Noah Rabinovitch

I first learned the story of Noah’s ark in Sunday school. They told me:

“The people of Earth were very, very, bad. So, God sent down water.”

I was told the water did not kill, but clean. I thought about how filthy the water behind my home was, how it smelled, how it dried and left dirt on the tips of my shoes. I remembered that even the cleanest water would turn brown when used to mop. “Noah,” my namesake, was the sole survivor of the apocalypse: he carried life into the new world.

~ ~ ~

           I wanted to swim in it.

The canal behind my house would’ve been the perfect release from the outrageous Floridian summer heat that I refused to get used to. But of course, my mom had warned me that the water was riddled with chemicals that kept our neighborhood from smelling like the swamp it used to be. She had also warned me that the canal was filled with alligators, iguanas, and other wildlife that had grown accustomed to these chemicals, mutated by suburban sugarcoating. Just feet away from my mud ridden sketchers was a miniature ocean filled with the decedents of dinosaurs and water that was older than all of my favorite presidents, but I couldn’t swim in it. It wasn’t mine to swim in.

The canal-ridden land that I live on was once Cypress, was once Tequesta, and is still Seminole. Now, it is mostly southern and suburban: outdoor-stores sell alligator nuggets to men and women in camouflage jackets, students sneak their fishing supplies onto school busses, and neatly organized communities with trimmed wire fences snake around the few lakes that are too deep to develop. Yet, different from the rest of Broward County: this plot of land now sings in Spanish: families from Caracas, Bogota, Buenos Aires, and Maracaibo gather in homes previously owned by people who voted differently than them to discuss what to do when the water becomes an unwanted guest in their living room, the same water that once was worshiped by the Cypress, the Tequesta, and the Seminole peoples. The glades and the people who live on it are changing, they have been for hundreds of years. Yet, the water stands still.
--- --- ---
#### WHAT THE EXERCISE ASKS
What does the essay about the Florida canal say on these points?
1. Where did the narrator first learn the story of Noah's ark?
2. Which two kinds of animals, named alongside "other wildlife", did the narrator's mother say filled the canal?
3. From which four cities do the families who gather in homes come?
--- --- ---
DFT-PBEsol run on Sn2SbAuTe5 [P3m1] (remark: doubtful: it includes the strain energy of another functional's geometry) finished: formation energy per atom = -0.12 eV atom⁻¹
PET-OMAD-S (machine-learned potential) run on La2ScGa9 [No. 164] finished: formation energy per atom = -0.48 eV atom⁻¹
MACE-MPA-0 (machine-learned potential) run on Pt3GeO4 [Cm] (remark: doubtful: it includes the strain energy of another functional's geometry) finished: formation energy per atom = -0.32 eV atom⁻¹
PET-OMat-S (machine-learned potential) run on SbBN2 [No. 59] (remark: doubtful: it includes the strain energy of another functional's geometry) finished: formation energy per atom = 0.19 eV atom⁻¹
Calculated properties

[MACE-MPA-0 (machine-learned potential)] TiRu2Ge [Fm-3m] (remark: without LO-TO splitting): highest-frequency Γ mode without LO–TO splitting = 258 cm-1
[r²SCAN] Al5PBi2Sb2 [R3m]: average volume per atom = 29 Å³ per atom
[rVV10] SnGe3Se3Te [Pm]: average volume per atom = 28 Å³ per atom
[B3LYP] In2Ga4PAs5 [Pmm2], ε_[001] = -3.6%, uniaxial (remark: without LO-TO splitting): highest-frequency Γ mode without LO–TO splitting = 345 cm-1
[r²SCAN] Al3As2Sb [I-4m2], -4.5% biaxial strain in (001), no Poisson relaxation: strain energy E_s = 54.22 meV per atom, mean in-plane normal stress in the tension-positive convention = -8.495 GPa
[r2SCAN+SOC] VNb2C2 [Immm]: enthalpy of formation = -0.6 eV atom⁻¹
[r²SCAN] FeCoSn4 [I422]: electronic density of states near the Fermi level (within about 0.4 eV) = 0.530 states/eV per atom, spin polarization near the Fermi level = -22.79 %, highest Gamma-point phonon wavenumber of the calculated cell = 198.6 cm-1, maximum spin magnetic moment on a single atom = 2.479 μ_B, FeSn2–CoSn2 mixing energy (I4/mcm endmembers as reference) = 9.605 meV per atom
[r2SCAN+rVV10] Cd3Hg3Se2Te3S [Cm]: average volume per atom = 31 Å³ per atom
[r²SCAN] Zn3In3AsP2Te3 [Cm]: electron band mass = 0.07 m0
[PBEsol] ZnGa2STe2Se [P1], +1.6% biaxial strain in (100), no Poisson relaxation: strain energy E_s = 3.802 meV per atom, mean in-plane normal stress in the tension-positive convention = 1.415 GPa
[r²SCAN] Fr3CsBr4Cl4 [Amm2]: enthalpy of formation = -1.6 eV atom⁻¹
[SevenNet-0 (machine-learned potential)] Sc2CuO4 [P4/ncc] (remark: not the ground state): B_0 = 137 GPa
[LDA] Hg2SSe [P-4m2] (remark: without LO-TO splitting): highest-frequency Γ mode without LO–TO splitting = 263 cm-1
[PBEsol] SrAl4S7 [C2/c], +2% [010] uniaxial strain, lateral dimensions fixed (remark: without LO-TO splitting): highest-frequency Γ mode without LO–TO splitting = 511 cm-1
[AM05] Sc3GaN4 [Pmmn]: theoretical bandgap energy = 0.4 eV
[SevenNet-0 (machine-learned potential)] Re2CoSn3 [Cmmm]: lowest optical-branch frequency at the BZ center (negative for an imaginary mode) = -60.82 cm-1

Computed values

Compound	Symmetry	System	Functional	Remark	Result	observed
SiSn	#51	under 8 GPa pressure	HSE06	-	calculated bandgap 0.00 eV	-
Al5P3As2	R3m	+2.4% biaxial strain in the (0001) plane	LDA	-	calculated minimum direct band gap 1.789 eV	-
KSTeY	#160	-	HSE06	-	calculated bandgap 2.19 eV	-
CsKLi4Rb2Te4	#107	(001) biaxial strain, ε = +1.5%	PBEsol	-	static relative permittivity 9.0	-
Mg2O6SbY	#148	-	PBEsol	-	Θ_D (elastic) 586.8 K	-
BGa2InP4	#160	(0001) biaxial strain, ε = +0.5%	HSE06	-	calculated bandgap 0.84 eV	-
Ag3Te2	P4mm	-	PBEsol	-	frequency of the lowest Γ-point optical mode (negative values denote imaginary frequencies) 56.46 cm⁻¹; phonon-limited basal-plane resistivity at 300 K 29.32 μΩ-cm; ρ_c (phonon-limited, 300 K) 38.62 μΩ-cm; EPC constant λ 0.302; electron mean free path at 300 K 7.218 nm	-
tetragonal F2Mg	-	Pnnm starting model	r²SCAN	-	calculated minimum direct band gap 8.106 eV	band gap 12.0 eV
InAlSe3	Cc	-	PBEsol	-	electron effective mass 0.15 m0	-
CuPd3	#139	-	PBEsol	-	DOS near E_F (about ±0.2 eV) 1.343 states/eV per atom; ⟨v_F⟩ 2.450 10⁵ m/s	-
HfSSe3Ti	#5	-	HISS	doubtful: it includes the strain energy of another functional's geometry	HfTiS4–HfTiSe4 mixing energy (C2/c endmembers as reference) 3.945 meV per atom	-
c-N4Zr3	#220	(001) biaxial strain, ε = +1%	HSE06	-	calculated minimum direct band gap 1.478 eV; total energy per atom referenced to zero strain 2.926 meV per atom; mean in-plane stress (negative in compression) 4.023 GPa	unstrained N4Zr3 (cubic (c-N4Zr3), I-43d): band gap 1.6 eV
BiNaO6Sc2	#146	under 16 GPa pressure	optPBE-vdW	without LO-TO splitting	top zone-centre optical mode 699 cm⁻¹	-
Ni3Au3Pd2	C222	-	EAM (force field)	-	Voigt–Reuss–Hill shear modulus 37.03 GPa; Hill Young's modulus E_H 103.0 GPa; frequency of the highest optical mode at Γ in the computed cell 199.4 cm⁻¹; Ni3Pd–Au3Pd mixing energy (I4/mmm endmembers as reference) -13.85 meV per atom; Voigt-Reuss-Hill Poisson ratio ν_VRH 0.390; longitudinal sound velocity v_l (polycrystalline) 3.814 km s⁻¹	-
Al2N5Sc3	#139	-	r²SCAN	-	Voigt–Reuss–Hill shear modulus 174.8 GPa; Hill Young's modulus E_H 415.9 GPa; elastic constant C11 471.1 GPa; elastic constant C12 56.91 GPa; elastic constant C13 136.2 GPa	-
zeta-N3Ti4	-	-	PET-MAD-S 1.6 (machine-learned potential)	doubtful: the cell is unstable against strain in DFT	Voigt–Reuss–Hill shear modulus 117.3 GPa; Hill Young's modulus E_H 296.5 GPa; elastic constant C11 401.8 GPa; elastic constant C12 105.2 GPa; elastic constant C13 122.3 GPa; elastic constant C33 376.8 GPa	-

tetragonal NiPdSi4 [P4/mmm, No. 123] | DFT-LDA (remark: doubtful: the cell and its end members may not have kept one structure) | NiSi2–PdSi2 mixing energy (Fm-3m endmembers as reference) 14.84 meV per atom
tetragonal MnFe2Al2In [I4/mmm, No. 139] | MACE-MPA-0 (machine-learned potential) (remark: doubtful: it relaxed to a cell whose proportions differ from the given one's by over 8%) | volume 14 Å3/atom
hexagonal V4InSiC2 [P-6m2, No. 187] | MACE-MPA-0 (machine-learned potential) | second-order elastic constant C44 80.97 GPa | νH 0.281 | polycrystalline longitudinal sound velocity 6.699 km/s | polycrystalline shear wave velocity 3.699 km/s | θD from elastic constants 530.8 K
hexagonal PbCdSSe [P63mc, No. 186], with the lattice vectors of HgCdSSe | HSE | calculated minimum direct band gap 1.851 eV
Computed values

r2SCAN+rVV10 predicts that Bi2Sr in Cmcm has a volume of 33.3 A^3/atom.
Calculated properties

* Y2ScAlN4 (P2/m), neutral Al vacancy, 32-atom cell, from the pure elements: GGA-PBE defect formation energy 7.0 eV
* monoclinic GeSi3 (C2, no. 5): GFN1-xTB (tight binding) alloy formation energy referenced to the P43212 phases of germanium and silicon -61.57 meV atom⁻¹
* cubic AlGaNb6 (Pm-3, no. 200): r²SCAN cell parameter a 5.168 Å, crystal density 7.870 g/cm3, mean nearest-neighbour (NN) spacing 2.634 Å, Ga–neighbour distance averaged over the 12 closest atoms 2.897 Å
* Ga4AlPAs4 (Imm2), (100) surface, 4.0 Å film: r²SCAN (remark: doubtful: the k-points may have missed a band edge, or a crossing of bands) electron affinity 3.6 eV
* hexagonal CRe2 (P63/mmc, no. 194), (10-10) facet, 7.4 Å film: GGA-PBEsol work function φ 4.8 eV
* Hf3GeO8 (P-43m), Zr substituting for Hf, 1 in 6: SevenNet-0 (machine-learned potential) substitutional energy 0.6 eV
* triclinic BiSb5Te9 (P1, no. 1), V_Te⁰ (site 4 of 9), 30-atom cell, from the pure elements: r²SCAN+rVV10 (remark: doubtful: it includes the strain energy of another functional's geometry) defect formation energy 1.5 eV
* tetragonal O4SiSn (P-421m, no. 113): PBE0@PBE theoretical largest gap near EF 4.750 eV, theoretical energy of the lowest unoccupied state relative to the highest occupied state 4.750 eV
--- --- ---
#### RESPONSE BOX
1. In Sunday school.
2. Alligators and iguanas.
3. Caracas, Bogota, Buenos Aires, and Maracaibo.